A more recent study based on working condition surveys in Colombia, Argentina, Chile, Uruguay and Central America breaks the problem down further. Examining non-agricultural employees with a written contract, it finds that between 11.9% of men in Argentina and 50.9% of men in Colombia breathe in chemical substances in the course of their work and a majority of both men and women in all countries of the survey engage in repetitive movements that can cause negative health consequences, with the highest percentages of poor health reported by women in Central America (24.3%) and Chile (33.4%)
Still, those results are an underestimate. That is because, as the authors emphasize, they exclude agricultural workers, who usually face worse working conditions and the informally employed, who, according to an IDB study, suffer from an absence of collective bargaining, insurance mechanisms, legal standards, and regulation and monitoring of work conditions. Labor informality also is associated with temporary employment, long working hours, and hazardous exposures.
During the 2000s, a commodity boom, fed by insatiable Chinese demand for commodities, along with increases in foreign investment and public and private spending, led to an increase in the demand for low-skilled labor in South America and a reduction in informality.
But despite those gains, labor informality continues to haunt Latin America and the Caribbean. It creates problems not only for retirees — given that more than half the population doesn’t pay into a pension system — but also for those actively employed. In Central America, for example, more than 60% of non-agricultural workers labor in the informal sector and two-thirds lack social security coverage, according to a recent study. The highest levels of poor health, as revealed in a survey, were among women employers with less than five employees (a proxy for informality) and no social security coverage (43%) and for self-employed men who also lacked social security coverage (33.6%).

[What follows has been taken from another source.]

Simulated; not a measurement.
{"formula": "AlW4Se8", "space_group": "F-43m", "property": "band gap", "method": {"name": "HSE06, without phonons or spin–orbit coupling", "program": "dft", "known_error": "We have no test on such magnets, and in our tests on 44 magnetic insulators of 3d metals HSE06 missed the measured gap by 0.7 eV on average."}, "notes": ["The least direct gap is taken within one spin.", "HSE06 with spin–orbit coupling isn't set up here for magnets.", "Spin–orbit coupling, which is left out, may change this gap.", "An atomic sphere holds only a third to three quarters of a 4d or 5d ion's spin.", "The remaining notes are on the crystal's structure and ground state.", "r²SCAN can choose the wrong magnetic order, or give one to a crystal that really has none."], "caution": "Some of these results are doubtful; see the notes after them.", "values": {"band_gap_eV": 0.88, "gap_type": "between opposite spins", "valence_top_at": "X", "conduction_bottom_at": "L", "least_direct_gap_eV": 0.98, "least_direct_gap_at": "L", "band_gap_with_spin_orbit_eV": null, "sizes_of_the_largest_moments_within_atomic_spheres_μB": {"W": 0.18}}, "structure": {"cell": {"a": 10.236}, "sites": [["Al", "4a", 0, 0, 0], ["W", "16e", 0.4012, 0.4012, 0.4012], ["Se", "16e", 0.1357, 0.1357, 0.1357], ["Se", "16e", 0.6365, 0.6365, 0.6365]], "relaxed_in": "r²SCAN", "starting_structure": "a guess, made by putting other elements into a structure that a learned potential had relaxed, and scaling its cell"}, "ground_state": {"method": "r²SCAN", "program": "dft", "energy_above_hull_meV_per_atom": 79, "band_gap_eV": 0.37, "band_gap_with_spin_orbit_eV": 0.21, "magnetic_order": "ferromagnetic"}, "notes_on_the_results": {"notes": ["The valence top is in the majority spin, and the conduction bottom in the other.", "HSE06 can hold up moments and open a false gap in a compound of a 4d or 5d metal that is really a metal, as many ruthenates and molybdates are.", "The remaining notes are on the crystal's structure and ground state.", "A distortion to a lower symmetry strains the crystal by up to 1.3% and shifts atoms by up to 0.07 Å, which is averaged out in the structure that is given."]}, "run_times": {"this_property": ["HSE06 single point with band energies (13 atoms, 3×3×3 k-mesh, bands at 4 k-points, spin-polarised): 3.3 min on 16 vCPUs (Intel Xeon).", "PBEsol+U single point (13 atoms, 2×2×2 k-mesh, spin-polarised): 14 s on 4 vCPUs (Intel Xeon).", "HSE06 single point (13 atoms, 3×3×3 k-mesh, spin-polarised): 82 s on 16 vCPUs (Intel Xeon).", "Together these used 76 vCPU-minutes."]}}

Those disabilities constitute a moral failure and are surely affecting productivity and growth through numerous channels. Yet, a mixture of underreporting by firms, poor government information systems, and a lack of standard criteria for analysis, make it extremely difficult to both understand the problem and design better policies to combat it. To that end a new initiative, launched by a group of international experts from Latin America, the United States, Spain and the European Union, known as Red Experta ECoTES, has designed a survey on Working Conditions, Employment and Health in Latin America and the Caribbean to improve the quality and comparability of information. It is but one small piece of what will be needed to tackle an enormous and poorly addressed predicament.